Basics of a research design or proposal
Research designs and proposals tell the reader what you intend to learn, why you think it is a good thing to know, and, most important, how you plan to accomplish acquiring knowledge about the topic. Proposals and designs differ mainly in their readers or audiences. Sources of funding and dissertation committees read proposals, while the main audiences for designs are other researchers. This is not a firm distinction; it is mostly a matter of emphasis.
Your design/proposal for this course should be about 10 double-spaced pages long (15 pages, or 4000 words, is the absolute upper limit). The paper will be submitted electronically: and MS Word file attached to an e-mail. Comments will be returned to you by e-mail.
A research design/proposal should contain the following elements:
1. Introduction, in which you explain what you want to study and why that is important. A key feature of this section will be your research question. Here you might also say a few words about how you propose to conduct the study.
· This should be a page or two in length.
2. Review of the literature on your subject. In this review, you review what we already know about your subject and how your study would add to it. As part of this explanation, your review will also often talk about the methods used by previous research on the subject.
This review should discuss at least 10 recent and representative research articles on the subject and should explain how they were selected. Try to find an article on your subject that is a review of the literature or a meta-analysis, and don’t hesitate to use secondary sources in addition to (not instead of) research articles.
Your review should be organized by theme, ideas, concepts, conclusions, or types of evidence—anything but by article (“in the first article I read it said . . . in the second article I read it said . . .”).
· This section should roughly 2 to 4 pages long.
3. The methods section is, of course, the heart of the matter. It should be a plan of work for learning what you want to know about your subject. This should include sufficient details about 1. where you'll get your evidence, 2. how you'll gather it, 3. how much of it you need, and 4. how you'll analyze it once you've gathered it. "Sufficient" in this case means enough details that you (or someone else) really could use your plan to guide the research activities.
You can use any of the designs discussed in our texts.
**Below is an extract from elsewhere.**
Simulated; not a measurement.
{"formula": "HfZrMn4", "space_group": "P6_3mc", "property": "altermagnetism and spin splitting", "method": {"name": "r²SCAN", "program": "dft", "known_error": "Its classing of a given order agreed with a second analysis for all 137 antiferromagnets in our tests, so it is as sure as the calculated order and structure."}, "notes": ["The values leave out spin–orbit coupling.", "The remaining notes are on the crystal's structure and ground state.", "r²SCAN can give a metal moments that are too large, or that the real one lacks, and can choose the wrong order.", "r²SCAN's large moments on Mn made several metals' volumes over 5% too large in our tests."], "caution": "The crystal's structure or ground state is in some doubt; see the notes after the results.", "values": {"is_altermagnet": false, "largest_spin_moment_within_a_sphere_μB": 3.3, "best_other_order_less_best_altermagnet_meV_per_magnetic_atom": -175}, "structure": {"cell": {"a": 5.196, "c": 8.325}, "sites": [["Hf", "2b", "1/3", "2/3", 0], ["Zr", "2b", "1/3", "2/3", 0.3628], ["Mn", "2a", 0, 0, 0.4322], ["Mn", "6c", 0.1709, 0.8291, 0.6813]], "relaxed_in": "r²SCAN", "starting_structure": "a calculated one, made by putting other elements into a structure from the Materials Project or the Crystallography Open Database and relaxing it with the learned potential PET-OMat"}, "ground_state": {"method": "r²SCAN", "program": "dft", "energy_above_hull_meV_per_atom": 3, "magnetic_order": "antiferromagnetic"}, "notes_on_the_results": {"notes": ["In the calculated order, spins are opposed in 2/3 of the Mn2–Mn2 pairs at 2.53 Å and in all of the Mn1–Mn2 pairs at 2.59 Å. An element's sites are numbered as they come in the structure. The real crystal's pattern can be another.", "It isn't an altermagnet, since a translation takes one spin's atoms to the other's, which makes the two spins' bands the same at every k-point. Of the orders that were searched, the best altermagnet lies 175 meV per Mn higher. That compares the best order of each sort on the structure and k-points of the search's rougher runs, and so leaves out what each gains by relaxing.", "The remaining notes are on the crystal's structure and ground state.", "A non-collinear magnetic order, of which none was calculated, is likely to be lower.", "In its magnetic order, a distortion strains the crystal by up to 1.3% and shifts atoms by up to 0.07 Å, which is averaged out in the structure that is given."]}}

Be sure to use the texts’ discussions when constructing your design. For example, if the text explains potential problems—e.g., with validity (internal or external), with reliability, or with unwanted variance that needs to be controlled--of a particular design, be sure to address these.
- This section should be approximately 4 to 5 pages long.
Notes: Your proposal/paper probably will not have much of a conclusion since you won't actually be the doing research; it is a proposed study. Your design does not have to be confined to something you could do this semester. It may be best for you to think of it as a design or a proposal for a dissertation; this would be a plan of work that would extend over a few semesters.